As the inflationary pressures in the Polish economy rise, financial markets are looking for signs of tightening monetary policy. They are focusing on interest rates, but it seems that the Monetary Policy Council (MPC) has no intention of raising rates. 

The central bank chief A.Glapiński has recently extended his forecast of stable interest rates into 2019, and many of the MPC members seem to agree. This, however, doesn’t mean that monetary policy is loose and the inflation is destined to escalate. The MPC have other instruments to prevent that, namely macro-prudential measures affecting mostly banking sector via:

  1. Capital requirements, including countercyclical and discretionary buffers
  2. Limit on leverage and liquidity risk
  3. Limits on credit risk concentration and underwriting standards
  4. Loans-to-Value and Debt-to-Income ratio caps

As a result, central banks can better tackle individual economic imbalances (such as asset bubbles) and even manage the broad monetary supply without moving interest rates.

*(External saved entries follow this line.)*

First-principles data

Task: estimate the a collision-limit estimate on PBE0-D3(BJ) with Lindemann falloff result for the gas-phase reaction Rh(EtCp)(CO)2 → Rh(CO)2 + EtCp (remark: not checked against measurements).
Answer: log₁₀ k$_{ub}$ (s⁻¹), upper bound at T = 300 °C and p(N$_{2}$) = 100 Pa -11.9

Task: estimate the PBEsol ΔSCF on r2SCAN+rVV10 geometries result for a Ru atom (in O3Ru; bonded to 3 O, and to 2 Ru of the surface) of reacted RuO4 (split into O2Ru (on Al and Ru) and 2 × O (on Al and Ru)) on clean RuAl(110) surface (surface coverage 1.00 nm⁻²) (remark: not checked against measurements; other products may be lower; less sure for a transition metal in a compound).
Answer: Ru 3d5/2 chemical shift from ruthenium bonded to 4 O in the free RuO$_{4}$ molecule, vacuum-referenced by adding the adsorbate-free surface's work function -9.27 eV

Q: What does RPBE give for F substituting for Si in an off-center position in zirconium disilicide (ZrSi$_{2}$) in Cmcm, No. 63 (Si 4c site with nearest-neighbor Si at 2.60 Å) (remark: not checked against measurements)?
A: The ΔE$_{f}$ relative to the most stable F site (Zr-rich limit set by E$_{f}$ = 0 for a native defect) is 0.06 eV, the ΔE$_{f}$ relative to the most stable F site (Si-rich limit set by E$_{f}$ = 0 for a native defect) is 1.03 eV and the relative formation energy of F (most stable site = 0) at chemical potentials midway between the two limits is 0.06 eV.

Task: estimate the DD-PBE0 on HSE06 geometries result for an Y$_\text{Si}$ center in α-quartz silicon dioxide (charge 0, spin 1/2, about C1 symmetry, nucleus: Si with 4 O at 1.60 to 1.67 Å, 1.67 Å from the atom with the most spin).
Answer: N↑ − N↓ in the atom's Voronoi cell -0.003 electrons

Q: What does r2SCAN+rVV10 give for XeF$_{2}$ on Ge(100)-(2×1) with each dimer atom capped by a single Cl (non-dissociative adsorption, θ = 0.78 nm⁻²) (remark: not checked against measurements; at best metastable, as a reacted form is lower in r2SCAN+rVV10)?
A: The adsorption energy, negative when adsorption is favourable is -0.49 eV.

Task: estimate the transition-state theory on optB88-vdW//r2SCAN+rVV10 result for the reaction [C4H7O]* + Mo(cht)(CO)3 → [C4H7O]Mo(cht)(CO)2* + CO (Mo(cht)(CO)3 = tricarbonyl(cycloheptatriene)molybdenum) at a full inhibitor layer of butanal (bound by butanal → C4H7O* + ½ H2; 5.9 per nm²), less one molecule per cell, on bare Mo(110) (1.54 nm² cell, gas at 10 Pa) (remark: not checked against measurements; a spectator ligand has slipped on or left its metal; an unconfirmed saddle; with estimated vibrations).
Answer: activation energy for reaction out of the adsorbed state from the Arrhenius equation at 250 °C 2.82 eV, log10(k/s⁻¹) from the adsorbed state at 250 °C -17.5, log k$_{b}$ (base 10, backward reaction, s⁻¹) at 250 °C 1.0 and lg of the reactive collision probability at the surface at 250 °C -28.8

Task: estimate the ωB97M-V/SMD//B3LYP-D4 result for the aqueous cleavage of the Si-H bond of Si(OSiH3)3-H (a cluster model of silicon's native oxide) by NH2O⁻ (3 further explicit waters, etchant at 1 mol/L, an alternative to the lowest path found, associative path) (remark: this method missed its lab check).
Answer: maximum Gibbs energy rise from the reactants or any minimum to a later transition state at 25 °C 63.0 kJ mol⁻¹

Q: What does LAK + Landauer transport give for the asymmetric 90° grain boundary (-7 -4 5)/(1 -2 1) in θ-CuAl2 (remark: the same calculation in r2SCAN missed its lab check on pure metals' clean boundaries)?
A: The resistance-area product is 0.889 fΩ m², the R̄ (incident from (-7 -4 5) grain) is 45.9 %, the R̄ (incident from (1 -2 1) grain) is 44.9 % and the areal Landauer conductance is 0.5110 ×10¹⁵ S/m².

Q: What does DFT-r2SCAN give for an O atom (bonded to 2 In and 1 Ga; 3.47 Å from the defect) at an O vacancy (charge +2; the missing O was bonded to 2 In and 1 Ga; nearest metals In at 2.5 Å, In at 2.6 Å, Ga at 2.9 Å, Ga at 3.1 Å and In at 3.5 Å) in a-In-Ga-O (cation ratio In:Ga = 3:1) (remark: such values missed their lab check; a learned potential made the glass)?
A: The ¹⁷O QCC (C_Q) is 5.52 MHz and the EFG asymmetry parameter η is 0.36.

Q: What does PBEsol with a finer k-mesh on r2SCAN+rVV10 geometries give for a shorted capacitor of wurtzite Al0.67Sc0.33N (0001) between Al(111) electrodes (10 cation planes thick, ordered alloy with zigzag chains of the rarer cation, fcc Al strained to fit the film, abrupt single-domain model) (remark: the same calculation in HSE06 missed its lab check; an electrode reconstructed)?
A: The φ$_{Bn}$ at the interface where P points from the electrode into the film is 0.69 eV, the Schottky barrier for electrons Φ$_{Bn}$ (P toward the contact) is 0.83 eV, the p-type SBH (polarization away from the interface) is 2.16 eV and the p-type SBH (polarization into the interface) is 2.02 eV.

Q: What does B2GP-PLYP-D3(BJ)//ωB97X-D3(BJ) give for the gas-phase ion-pair formation e⁻ + FeOF → FeO⁺ + F⁻ + e⁻ (remark: not checked against measurements; a ground state's spin is unsure)?
A: The 0 K thermochemical threshold energy is 10.19 eV.

Q: What does BEEF-vdW on rescaled rev-vdW-DF2 geometries give for one Al atom filling a single Ni vacancy 5.0 Å beneath the Ni/Si-terminated (010) facet of NiSi (shortest axis b, longest axis c) (remark: the same calculation in rev-vdW-DF2 missed its lab check on pure metals)?
A: The Al-for-Ni substitutional energy E$_{subst}$ (reference states: pure solid Al, pure ferromagnetic solid Ni) is 1.87 eV.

The tightening cycle has already begun

Even though rates have not been raised, the tightening cycle has already begun. 

Since 2015, the cost of credit has constantly been on the rise due to increased capital requirements of banks (reflected in the rising TCR of the Polish banking sector) and the introduction of the banking tax (which limits the retained profits of banks). 

So far - in our opinion - these requirements don’t limit credit expansion in 2018 in a significant way due to relatively high capitalisation of banks. However, if they are raised any further, they might take their toll on the lending in the years to come.

Total Capital Ratio of Polish banks

National Bank of Poland
National Bank of Poland

Translation of capital requirements into borrowing costs - an example

Capital requirements state that banks must maintain a certain minimum ratio between their capital (of different quality) and risk-weighted assets. 

So imagine that the bank wants to sell a corporate investment loan (70% risk-weight) of PLN100mn. If it wants to maintain the unchanged capital adequacy of 18% (for Total Capital Ratio), it needs to put aside capital worth of PLN12.6mn[1] (70%*18%*PLN100mn). Cost of such move is to some extent arbitrary but should be commensurate to the expected return on equity, let’s say 10% per year. Therefore, the cost of the loan is PLN1.3mn or 1.3% per annum. 

To put that into perspective, each percentage point of additional capital requirements increases the cost of the loan in question by 7bp. So if the minimum TCR were raised by 3.5pp, the impact on borrowing costs would similar in size to one interest rate hike.

What are the options for Polish MPC?

If the inflationary pressure accelerates in 2018, and we believe it will, the MPC will have two options to choose from:

  1. It can start communicating in a more hawkish way and eventually the raise interest rates to constrain banking credit. However, such move would generate unwelcomed media publicity on rising costs of loans for Polish families – mortgage-owners in particular.
  2. It can encourage Financial Stability Committee[1] to raise capital requirements of Polish banks. That could be easily achieved within the framework of EU banking regulations, i.e. via raising countercyclical buffer rate (currently set to 0%, but could be raised up to 2.5%) or increasing discretionary capital buffers for Polish banks. Such move would essentially achieve the same goal as rates hike but in more circumspect and implicit way.

How long could the MPC delay interest rate hikes?
Various macro-prudential measures offer plenty of opportunities to tighten monetary policy, but they are not without limits. Recent comments from MPC suggest that ECB decisions might serve as an important benchmark. When the interest rates start to rise in the Eurozone, it would be certainly difficult to delay them in Poland any longer.

Bottom line

We no longer expect interest rate hike in 2018. We expect two moves in 2019 (by 25bp each) with risk on the dovish side with a  higher probability for less than for more.

The Polish Monetary Policy Committee will use macro-prudential measures to keep inflation at bay. It might, for instance, raise countercyclical and discretionary capital buffers or use other targeted measures to constrain credit expansion.